▸ Problem details
Use the R exercise text on linear regression to answer these:
(a) Which color is given for the line drawn with abline in Exercise 4.1?
(b) What Pearson correlation between qanda$Handspan and qanda$Height is printed?
(c) What value is printed for $bhat in the output of try1?

Exercise 4.1.

I plot them

plot (qanda$Handspan ~ qanda$Height, 
      col = "blue", cex = 0.5, pch = 16)

fit4.1 <- lm (qanda$Handspan ~ qanda$Height)
fit4.1
## 
## Call:
## lm(formula = qanda$Handspan ~ qanda$Height)
## 
## Coefficients:
##  (Intercept)  qanda$Height  
##     -0.03743       0.10340
abline (fit4.1, col = "red")

cor (qanda$Handspan, qanda$Height, method = "pearson")
## [1] 0.2273731

residual plot

model4.1 <- lm(qanda$Handspan ~ qanda$Height,
                          data = qanda)

scatterplot(fitted(model4.1), resid(model4.1))

Exercise 4.2.

Define the Function

para <- function (X, Y) {
  
  Ybar <- (1 / length(Y)) * sum(Y)
  xbar <- (1 / length(X)) * sum(X)
  
  bhat <- (sum( (X - xbar)* (Y - Ybar)) 
           / 
             sum( (X - xbar)^2)
           )
  
  ahat <- Ybar - bhat * xbar
  
  RSS <- sum((Y - ahat - bhat * X)^2)
  sigma_hat_2 = RSS/( length(X)-2)
  Rsquared <- 1 - RSS / sum((Y - Ybar)^2)
    
  return (list (ahat = ahat,
                bhat = bhat,
                sigma_hat_2 = sigma_hat_2,
                Rsquared = Rsquared))
}

try with x = 123, y = 357

try1 <- para(X = c (1, 2, 3),
             Y = c (3, 5, 7))
try1
## $ahat
## [1] 1
## 
## $bhat
## [1] 2
## 
## $sigma_hat_2
## [1] 0
## 
## $Rsquared
## [1] 1
try1_check <- lm(c (3, 5, 7) ~ c (1, 2, 3))
try1_check
## 
## Call:
## lm(formula = c(3, 5, 7) ~ c(1, 2, 3))

▸ Supplied material
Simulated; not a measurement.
{"formula": "MgCN2", "space_group": "P6_3/mmc", "property": "point defect", "of": {"defect": "O on N's site"}, "method": {"name": "DD-RSH-CAM supercell at one k-point, with the atoms held where r²SCAN left them after a search in PBEsol, and corrected for its size", "program": "VASP 6.6.1, with our DFT code for the band gap and the permittivities, and pydefect 0.10.1 for the correction", "known_error": "Seventeen donors' levels were 0.19 eV from measured ones on average, but the six deeper than 0.1 eV were 0.4 off and the worst 1.7."}, "notes": ["Charges from +1 to −1 were calculated, in a supercell of 72 atoms whose images lie 9.8 Å apart. There, at one mean-value k-point, away from Γ, VASP relaxed ten defect structures with PBEsol, and then, with r²SCAN, the best at each charge that the defect held. A relaxation stops, often at its first step in the second functional, once it is predicted to gain under 4 meV more in the first or 8 meV in the second, and that gain is counted. One that runs out of steps may have up to 50 meV left. The size correction (after Kumagai and Oba) uses a static permittivity of 6.0 to 12.1 by axis.", "Only the nearest neighbours are listed, so longer bonds may be left out.", "The remaining notes are on the crystal's structure and ground state.", "The gap in r²SCAN is typically 20 to 30% too narrow, by our tests."], "caution": "Some of these results are doubtful; see the notes after them.", "structure": {"cell": {"a": 3.263, "c": 9.421}, "sites": [["Mg", "2a", 0, 0, 0], ["C", "2c", "1/3", "2/3", 0.25], ["N", "4f", "1/3", "2/3", 0.1202]], "relaxed_in": "r²SCAN", "starting_structure": "a calculated one from the Alexandria database"}, "values": {"host_band_gap_eV": 6.61, "stable_charges": [1, 0, -1], "transition_levels": [{"charges": "+1/0", "above_valence_band_eV": 4.14, "below_conduction_band_eV": 2.47}, {"charges": "0/-1", "above_valence_band_eV": 4.43, "below_conduction_band_eV": 2.18}]}, "ground_state": {"method": "r²SCAN", "program": "our DFT code", "energy_above_hull_meV_per_atom": 0, "magnetic_order": "none"}, "notes_on_the_results": {"notes": ["VASP then ran DD-RSH-CAM on three of the defect's structures and on the perfect cell, with the atoms held. Those are the states that were stable in r²SCAN or might become so, and the hybrid hasn't tested any other charge. The valence-band top is the perfect cell's highest level, moved by r²SCAN's step from its k-point to the true top, and the gap of 6.6 eV is DD-RSH-CAM's by our DFT code. DD-RSH-CAM's share of exact exchange falls from 100% at short range to 31% at long range, which is the inverse of the crystal's electronic permittivity, and is half way between at 0.3 Å.", "As the Fermi level rises through the gap, the defect's charge goes from +1 to 0, then −1. (+1/0) lies 4.14 eV above the valence-band top and 2.47 eV below the conduction-band bottom. (0/−1) lies 4.43 eV above the valence-band top and 2.18 eV below the conduction-band bottom.", "Counting from the valence-band top, the study from r²SCAN's energies, in HSE06's gap of 5.0 eV, has (+1/0) at 3.03 eV; (0/−1) at 3.36 eV. That puts (+1/0) 1.94 eV and (0/−1) 1.61 eV below HSE06's conduction-band bottom.", "At a charge of +1, it has 1 C at 1.22 Å, where N had 1 C at 1.22 Å. At a charge of 0, with one unpaired electron and 72% of the atoms' spin on one C and one N, it has 1 C at 1.32 Å, where N had 1 C at 1.22 Å. At a charge of −1, it has 1 C at 1.47 Å and 3 Mg at 2.03 to 2.14 Å, where N had 1 C at 1.22 Å and 3 Mg at 2.20 Å.", "At a charge of +1, DD-RSH-CAM leaves a force of 1.3 eV/Å, net of any in the perfect cell, on an atom, so that state might gain up to some tenths of an eV by relaxing.", "Another form of this crystal is 1 meV per atom lower, so this one may be unstable to a distortion that this supercell can't hold."]}, "run_times": {"this_property": ["Our DFT code, r²SCAN DFPT permittivity and Born charges with their ground state (8 atoms, 147 k-points, further k-points of its own for the field's response): 14 s on 4 vCPUs (AMD EPYC).", "Our DFT code, RPA@r²SCAN dielectric matrix at one q-point with its ground state (8 atoms, 9 k-points, 780 empty bands, 150 eV screening cutoff): 7 s on 4 vCPUs (AMD EPYC).", "Our DFT code, DD-RSH-CAM single point (8 atoms, 72 k-points): 10 s on 16 vCPUs (AMD EPYC).", "Our DFT code, r²SCAN single point (8 atoms, 147 k-points): 5 s on 4 vCPUs (AMD EPYC).", "Our DFT code, HSE06 single point (8 atoms, 72 k-points): 5 s on 16 vCPUs (Intel Xeon).", "Our DFT code, r²SCAN single point with band energies (8 atoms, 243 k-points, bands at 4 k-points): 3 s on 4 vCPUs (AMD EPYC).", "Our DFT code, r²SCAN DFPT Γ-point phonons, permittivity and Born charges with their ground state (8 atoms, 147 k-points, further k-points of its own for the field's response): 25 s on 4 vCPUs (AMD EPYC).", "pydefect, finite-size charge corrections, 12 runs: 2 to 3 s each on 4 vCPUs (AMD EPYC), summing to 30 s.", "Its runs, timed or not, include those on the perfect crystal, and the semilocal search for the defect's structures."]}}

▸ Answer to the exercise
(a) Red
(b) 0.2273731
(c) 2